## Task to carry out
According to the text on compression below, what results from reducing the color space in a highly compressed image?

## Source extract
⁂

Anonymous 0 Comments

Your whole questions revolves around the idea of information and how compression applies to it. Its not why is it so small, but why does it take so much information

Code is small, and gets even smaller when you compile it down. The entire physics system for your game might only take a few megabytes of code and that’s because most of the information in the code is lost during a compile. Stuff like comments will get dropped, if statements turned into a few bytes of memory, code optimization, etc. We have taken the code with all of the information a human needs and turned it into something only a computer can read with all of the human bits removed. We can do this because the human will never need to read the human bits from the code again. This would be “lossless” compression because all of the information the computer needs is kept. All of the code is still there, just represented in a much smaller form that with enough effort, can be turned back into something human readable.

Now apply this to an image. If you remove information from the image to save space, there is no method you can use to regain that information because it is lost. This is called lossy compression and can be used to save alot of space but you can only take it so far. If you keep taking information out of the image, you have less information to represent the image. Nobody wants an image with all the blue removed to save space. Now the more information (aka detail) you want to keep, the more space it takes to store that information and images have ***alot of detail***. If you have ever seen a highly compressed image, you can see all the little shortcuts it takes to save space. Color space will be reduced resulting in banding in like-colored areas, sharp areas will be “blurred” as individual detail is removed for more grouped detail, etc

Now apply this to a movie file which is just several pictures lined up after each other to form a moving image. A 10 second clip at 30fps is gonna take 300 pictures worth of space to store that movie file. Now with compression, you can get the space down a fair bit, but you can only compress it so far before you start loosing too much information.

Now lets watch the progression of information over time in our ever greater push for more detail. In the 80s/90s, you had the advent of the personal computer and “writing” machines. Their biggest feature was the ability to type documents and go back to modify them without the use of items like whiteout. Decade or two later, as the computers get more power, their main feature is now longer the ability to write documents, but to display images. Writing documents takes a fraction of the power it used to thanks to advancements in technology. Another decade or two later, and now the main feature is no longer writing or pictures, but movies. Writing documents takes another fraction of power while images only take a fraction. As time progresses, manufactures push for greater detail and power to gain an edge over their competition but that greater detail also requires a substantial more information to represent all that detail.

⁂

## Stored data
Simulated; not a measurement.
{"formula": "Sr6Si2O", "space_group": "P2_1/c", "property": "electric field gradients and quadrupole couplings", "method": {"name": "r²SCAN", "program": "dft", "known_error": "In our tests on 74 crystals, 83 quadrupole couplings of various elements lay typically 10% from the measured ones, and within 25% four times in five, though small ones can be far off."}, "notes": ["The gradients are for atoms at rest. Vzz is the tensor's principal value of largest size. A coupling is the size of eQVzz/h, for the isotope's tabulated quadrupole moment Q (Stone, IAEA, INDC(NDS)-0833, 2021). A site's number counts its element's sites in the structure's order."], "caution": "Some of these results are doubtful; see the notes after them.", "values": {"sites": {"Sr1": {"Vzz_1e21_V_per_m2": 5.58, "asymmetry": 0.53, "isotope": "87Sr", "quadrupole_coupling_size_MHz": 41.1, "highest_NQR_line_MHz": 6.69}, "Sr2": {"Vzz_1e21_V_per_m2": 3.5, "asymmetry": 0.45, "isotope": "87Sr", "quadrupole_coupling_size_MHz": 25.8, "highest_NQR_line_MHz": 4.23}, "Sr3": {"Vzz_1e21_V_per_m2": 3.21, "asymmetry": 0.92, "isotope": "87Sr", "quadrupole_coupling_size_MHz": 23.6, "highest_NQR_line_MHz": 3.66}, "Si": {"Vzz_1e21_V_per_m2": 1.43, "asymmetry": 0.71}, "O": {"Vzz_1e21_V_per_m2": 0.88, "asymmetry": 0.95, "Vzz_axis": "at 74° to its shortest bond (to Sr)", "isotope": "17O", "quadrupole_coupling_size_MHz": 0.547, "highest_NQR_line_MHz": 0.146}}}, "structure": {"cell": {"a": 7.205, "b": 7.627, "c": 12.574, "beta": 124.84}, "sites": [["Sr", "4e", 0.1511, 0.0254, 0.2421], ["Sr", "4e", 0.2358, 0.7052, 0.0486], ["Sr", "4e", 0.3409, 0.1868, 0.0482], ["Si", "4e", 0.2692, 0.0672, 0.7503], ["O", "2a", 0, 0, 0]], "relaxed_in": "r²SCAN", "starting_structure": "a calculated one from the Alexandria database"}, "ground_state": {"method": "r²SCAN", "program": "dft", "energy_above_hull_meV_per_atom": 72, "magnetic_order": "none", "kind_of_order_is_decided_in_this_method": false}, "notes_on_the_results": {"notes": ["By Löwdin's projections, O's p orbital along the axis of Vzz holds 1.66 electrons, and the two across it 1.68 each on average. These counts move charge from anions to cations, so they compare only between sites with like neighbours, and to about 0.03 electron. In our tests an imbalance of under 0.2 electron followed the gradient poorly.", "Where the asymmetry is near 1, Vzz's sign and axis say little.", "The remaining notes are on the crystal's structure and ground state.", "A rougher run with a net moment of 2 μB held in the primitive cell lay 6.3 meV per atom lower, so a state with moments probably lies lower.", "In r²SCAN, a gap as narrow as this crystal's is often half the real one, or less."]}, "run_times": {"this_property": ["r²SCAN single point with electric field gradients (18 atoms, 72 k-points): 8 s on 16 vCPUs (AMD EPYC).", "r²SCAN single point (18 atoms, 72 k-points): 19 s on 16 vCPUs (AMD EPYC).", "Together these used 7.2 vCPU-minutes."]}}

⁂

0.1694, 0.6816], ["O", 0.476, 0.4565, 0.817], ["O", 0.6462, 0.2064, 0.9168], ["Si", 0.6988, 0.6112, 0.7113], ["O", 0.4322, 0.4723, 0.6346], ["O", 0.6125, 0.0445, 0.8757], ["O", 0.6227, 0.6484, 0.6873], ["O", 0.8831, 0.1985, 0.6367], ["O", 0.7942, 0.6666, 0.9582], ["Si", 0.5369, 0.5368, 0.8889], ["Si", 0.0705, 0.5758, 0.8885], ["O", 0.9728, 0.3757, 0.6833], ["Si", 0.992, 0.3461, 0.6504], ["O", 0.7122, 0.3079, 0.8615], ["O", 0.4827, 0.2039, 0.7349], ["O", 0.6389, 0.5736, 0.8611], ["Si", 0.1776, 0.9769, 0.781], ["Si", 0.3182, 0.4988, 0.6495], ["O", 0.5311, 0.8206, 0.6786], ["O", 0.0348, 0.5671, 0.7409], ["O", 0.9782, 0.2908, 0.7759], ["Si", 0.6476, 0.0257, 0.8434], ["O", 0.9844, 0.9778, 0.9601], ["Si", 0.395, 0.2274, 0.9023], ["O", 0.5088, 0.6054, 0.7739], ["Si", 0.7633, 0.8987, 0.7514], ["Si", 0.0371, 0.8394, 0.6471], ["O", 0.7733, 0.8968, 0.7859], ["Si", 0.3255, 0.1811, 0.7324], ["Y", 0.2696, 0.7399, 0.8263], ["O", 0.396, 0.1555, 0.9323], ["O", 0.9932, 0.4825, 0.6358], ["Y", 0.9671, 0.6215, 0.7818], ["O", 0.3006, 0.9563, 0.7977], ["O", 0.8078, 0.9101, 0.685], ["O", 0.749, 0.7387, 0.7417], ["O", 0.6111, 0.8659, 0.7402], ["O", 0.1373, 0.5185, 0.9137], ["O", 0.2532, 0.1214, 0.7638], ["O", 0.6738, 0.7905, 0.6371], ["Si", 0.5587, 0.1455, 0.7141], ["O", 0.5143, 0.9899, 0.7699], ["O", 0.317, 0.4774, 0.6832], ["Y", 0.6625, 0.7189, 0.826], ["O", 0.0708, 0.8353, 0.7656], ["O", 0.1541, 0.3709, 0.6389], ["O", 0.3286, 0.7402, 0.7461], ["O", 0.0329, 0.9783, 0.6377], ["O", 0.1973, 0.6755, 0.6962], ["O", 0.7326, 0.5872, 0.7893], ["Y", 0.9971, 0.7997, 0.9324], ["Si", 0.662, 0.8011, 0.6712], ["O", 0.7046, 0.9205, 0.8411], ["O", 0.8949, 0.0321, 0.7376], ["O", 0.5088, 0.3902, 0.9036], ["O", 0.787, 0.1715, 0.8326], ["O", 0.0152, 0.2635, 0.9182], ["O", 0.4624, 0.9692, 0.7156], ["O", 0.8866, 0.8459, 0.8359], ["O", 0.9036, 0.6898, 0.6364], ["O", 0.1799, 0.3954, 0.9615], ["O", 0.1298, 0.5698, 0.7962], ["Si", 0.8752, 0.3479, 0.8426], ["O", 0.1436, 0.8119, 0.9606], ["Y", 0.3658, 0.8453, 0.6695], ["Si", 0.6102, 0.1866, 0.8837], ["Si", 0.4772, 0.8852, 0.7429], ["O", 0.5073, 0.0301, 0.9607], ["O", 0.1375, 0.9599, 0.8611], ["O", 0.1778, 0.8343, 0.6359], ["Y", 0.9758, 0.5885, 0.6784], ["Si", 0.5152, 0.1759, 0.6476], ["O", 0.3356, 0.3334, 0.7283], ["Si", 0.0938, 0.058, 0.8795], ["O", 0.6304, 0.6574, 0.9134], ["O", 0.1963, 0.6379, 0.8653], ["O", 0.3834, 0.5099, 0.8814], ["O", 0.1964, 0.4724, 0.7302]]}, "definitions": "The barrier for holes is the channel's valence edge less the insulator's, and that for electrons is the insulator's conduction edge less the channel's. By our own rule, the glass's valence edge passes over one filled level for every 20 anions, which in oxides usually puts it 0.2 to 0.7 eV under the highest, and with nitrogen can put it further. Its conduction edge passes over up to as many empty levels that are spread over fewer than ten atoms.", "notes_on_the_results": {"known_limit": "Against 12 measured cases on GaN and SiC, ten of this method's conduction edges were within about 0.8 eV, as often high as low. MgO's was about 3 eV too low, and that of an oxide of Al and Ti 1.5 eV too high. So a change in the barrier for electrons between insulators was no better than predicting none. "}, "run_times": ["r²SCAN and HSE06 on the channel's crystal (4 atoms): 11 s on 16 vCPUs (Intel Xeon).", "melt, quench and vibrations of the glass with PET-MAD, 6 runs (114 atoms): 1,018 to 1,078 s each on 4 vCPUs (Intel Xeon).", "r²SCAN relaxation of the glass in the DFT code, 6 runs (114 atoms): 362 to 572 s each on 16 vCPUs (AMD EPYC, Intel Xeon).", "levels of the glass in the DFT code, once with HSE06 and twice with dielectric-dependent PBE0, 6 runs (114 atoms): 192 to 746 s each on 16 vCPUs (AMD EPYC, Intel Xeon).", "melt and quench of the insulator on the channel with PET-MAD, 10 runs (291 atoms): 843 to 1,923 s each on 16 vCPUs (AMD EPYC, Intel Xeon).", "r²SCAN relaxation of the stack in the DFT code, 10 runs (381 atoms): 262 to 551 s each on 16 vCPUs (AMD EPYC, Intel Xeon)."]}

⁂

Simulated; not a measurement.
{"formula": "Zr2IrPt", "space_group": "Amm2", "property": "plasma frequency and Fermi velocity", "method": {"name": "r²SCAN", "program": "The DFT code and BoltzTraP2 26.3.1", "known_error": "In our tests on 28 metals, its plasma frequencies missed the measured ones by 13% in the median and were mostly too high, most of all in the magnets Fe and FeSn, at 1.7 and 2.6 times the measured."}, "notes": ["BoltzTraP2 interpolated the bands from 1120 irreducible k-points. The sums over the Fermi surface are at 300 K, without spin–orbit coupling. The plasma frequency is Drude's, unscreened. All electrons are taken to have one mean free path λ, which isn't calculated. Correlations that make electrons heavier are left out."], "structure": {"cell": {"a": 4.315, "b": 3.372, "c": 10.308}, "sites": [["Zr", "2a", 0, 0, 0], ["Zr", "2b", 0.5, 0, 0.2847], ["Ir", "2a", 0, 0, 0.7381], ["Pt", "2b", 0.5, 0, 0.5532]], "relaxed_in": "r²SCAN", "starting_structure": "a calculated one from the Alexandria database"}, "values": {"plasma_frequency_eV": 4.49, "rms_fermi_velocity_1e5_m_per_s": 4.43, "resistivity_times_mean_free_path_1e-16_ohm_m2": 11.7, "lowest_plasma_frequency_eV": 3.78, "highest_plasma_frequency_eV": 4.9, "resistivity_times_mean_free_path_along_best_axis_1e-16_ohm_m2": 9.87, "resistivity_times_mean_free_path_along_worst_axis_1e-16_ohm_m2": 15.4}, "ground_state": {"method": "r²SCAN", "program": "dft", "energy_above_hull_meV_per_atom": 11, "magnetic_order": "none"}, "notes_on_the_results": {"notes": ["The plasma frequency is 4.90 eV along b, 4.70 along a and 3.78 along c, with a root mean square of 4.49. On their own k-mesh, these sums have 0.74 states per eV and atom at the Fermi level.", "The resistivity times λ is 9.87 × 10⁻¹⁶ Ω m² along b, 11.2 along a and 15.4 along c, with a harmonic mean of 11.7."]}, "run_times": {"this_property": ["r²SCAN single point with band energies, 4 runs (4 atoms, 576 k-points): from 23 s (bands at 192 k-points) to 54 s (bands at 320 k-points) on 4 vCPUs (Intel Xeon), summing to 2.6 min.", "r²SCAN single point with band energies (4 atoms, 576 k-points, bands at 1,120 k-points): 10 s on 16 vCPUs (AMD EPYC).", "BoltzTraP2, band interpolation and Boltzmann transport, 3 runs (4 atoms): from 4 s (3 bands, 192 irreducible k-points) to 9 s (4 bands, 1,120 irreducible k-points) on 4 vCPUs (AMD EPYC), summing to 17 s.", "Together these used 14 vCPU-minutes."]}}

⁂

## Solution to this task
It results in banding in like-colored areas.